Known as COP18, it’s the official annual gathering of the UN’s ambitious “Framework Convention on Climate Change” and it will be Qatar’s largest international event to date.  

I say “face-off” because, well, that’s what a lot of people are expecting.

If last year’s conference in Durban, South Africa, is anything to go by, a vocal minority amongst that 17,000 crowd will be here not to talk but to criticise and provoke, and organisers here that I have spoken to are already very worried about how the conference will be policed. (FIFA will doubtless also be a little concerned, and keeping a close eye on that aspect of things.)

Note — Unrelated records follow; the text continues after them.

Te -10.842 -10.607 7.665
Ga -15.292 -6.068 8.909
Ga -9.184 -6.073 8.948
Ga -15.283 -12.179 8.956
Ga -9.181 -12.171 9.017
Te -13.702 -16.664 10.283
Te -7.618 -16.666 10.329
Te -16.856 -13.799 10.336
Te -13.726 -10.542 10.334
Te -16.884 -7.679 10.287
Te -10.76 -7.681 10.339
Te -10.772 -13.783 10.363
Te -7.602 -10.553 10.369
Zn -12.126 -18.154 11.794
Ga -15.184 -15.168 11.82
Ga -15.408 -9.181 11.822
Zn -6.243 -6.186 11.785
Zn -12.238 -12.15 11.888
Zn -6.114 -12.186 11.883

One interstitial Ga atom (Ga17Mg4Te32Zn4, charge +1), loosely relaxed in r2SCAN:
57
Lattice="-12.218 0 0 0 -12.218 0 -6.109 -6.109 11.8907" pbc="T T T"
Ga -9.173 -3.043 0.017
Zn -6.123 -0.016 0.012
Te -10.752 -10.672 1.369
Te -4.467 -10.765 1.541
Te -1.713 -7.524 1.493
Te -10.602 -4.667 1.543
Te -1.651 -1.492 1.527
Te -7.716 -7.572 1.563
Te -4.507 -4.641 1.558
Te -7.752 -1.453 1.585
Ga -12.307 -3.151 2.843
Ga -12.328 -9.075 2.864
Ga -5.999 -9.094 2.867
Ga -6.134 -3.063 2.921
Ga -10.349 -11.012 4.161
Te -4.594 -13.626 4.293
Te -13.747 -10.852 4.281
Te -10.725 -7.491 4.272
Te -4.531 -7.461 4.313
Te -13.821 -4.745 4.285
Te -7.638 -4.737 4.307
Te -10.816 -13.807 4.412
Te -7.466 -10.682 4.406
Mg -3.047 -9.179 5.932
Ga -12.267 -6.115 5.92
Mg -3.086 -3.069 5.94
Ga -12.323 -12.274 6.039
Ga -6.059 -12.275 5.992
Mg -9.202 -9.098 6.01
Ga -6.11 -6.123 5.955
Mg -9.107 -3.132 6.004
Te -7.508 -13.759 7.604
Te -10.866 -10.707 7.615
Te -4.712 -10.676 7.584
Te -13.609 -7.667 7.579
Te -7.508 -7.641 7.614
Te -10.868 -4.595 7.56
Te -4.73 -4.579 7.588
Te -13.681 -13.81 7.654
Ga -15.279 -6.12 8.928
Ga -9.217 -6.118 8.937
Ga -15.305 -12.203 8.975
Ga -9.185 -12.229 8.967
Te -13.694 -16.74 10.326
Te -7.633 -16.713 10.283
Te -16.864 -13.826 10.342
Te -10.778 -13.829 10.318
Te -13.722 -10.601 10.343
Te -7.617 -10.595 10.315
Te -16.839 -7.745 10.313
Te -10.777 -7.728 10.326
Ga -9.197 -15.278 11.845
Ga -15.211 -15.226 11.839
Zn -6.219 -6.201 11.759
Zn -12.224 -12.204 11.879
Zn -6.133 -12.207 11.859
Ga -9.209 -9.177 11.868

Relaxed crystal structures

Sr2Fe(CN)2 (Ibam), relaxed in r2SCAN:
{"group": "Ibam", "cell": {"a": 7.557, "b": 10.384, "c": 5.09}, "sites": [["Sr", "8j", 0.1566, 0.35, 0], ["Fe", "4a", 0, 0, 0.25], ["C", "8j", 0.1577, 0.0718, 0], ["N", "8j", 0.183, 0.6204, 0]]}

However, the “first shots” that I’m referring to involved an entirely different confrontation, and they were not so much fired but gently hinted at inside the conference venue, Doha’s impressive new National Convention Centre.

I was among a small (and very well-behaved) audience who had gathered there this week to see the conference agreement finalised between Qatar and the UN.

The UN’s Christina Figueres, and incoming COP President Abdullah bin Hamad al-Attiyah, signed the papers, and spoke briefly of grand visions, new intiatives and the promise of future agreements.

Mindful of the heated emotions surrounding the topic, Figueres even tried to pre-empt some of the criticisms, acknowledging the existence of inter-governmental disagreements and warning that “there always are glitches in a COP”.

Even so, the very first question from the press immediately exposed what will be one of the major issues at this event: the choice of Qatar as conference host.

Even though the Convention Centre itself has been lauded as “the most green building” ever to stage this event, and one of the greenest in the entire convention industry, how, one journalist inquired gently, did Ms Figueres view the region overall, and its carbon reduction?

It was a loaded question.

It’s no secret that Qatar’s carbon footprint is the biggest in the world, indeed, per capita, the top three carbon emitting nations are all Gulf states.

Ever since Doha was proposed as the venue, conference organisers have been wondering how to answer questions about the bizarre logic of bringing 17,000 people to the desert in mid-summer.

Won’t the energy expended in flying them here, feeding them, cooling them and transporting them around make a mockery of the idea of cutting carbon emissions?

And what of a legacy? The UN demands that every conference host create some kind of initiative to offset the inherently polluting nature of the event. While Qatar’s been toying with ideas like boosting it’s mangrove swamps, no decision on a legacy has been offically announced.

The sensitivity of the issue was immediately highlighted by the COP18 president. Despite the benign nature of the question, he accused “some” people of trying to “create scapegoats, and not recognising their own problems”.

Al-Attiyah spoke of how Qatar’s role in supplying liquefied natural gas to India had played a direct role in improving air quality in New Delhi, concluding that “we contribute to the world to solve their problems, and we should be compensated”.

What that bargain might entail was not quite explained, but as warning shots go, the suggestion should make for at least one interesting discussion in November.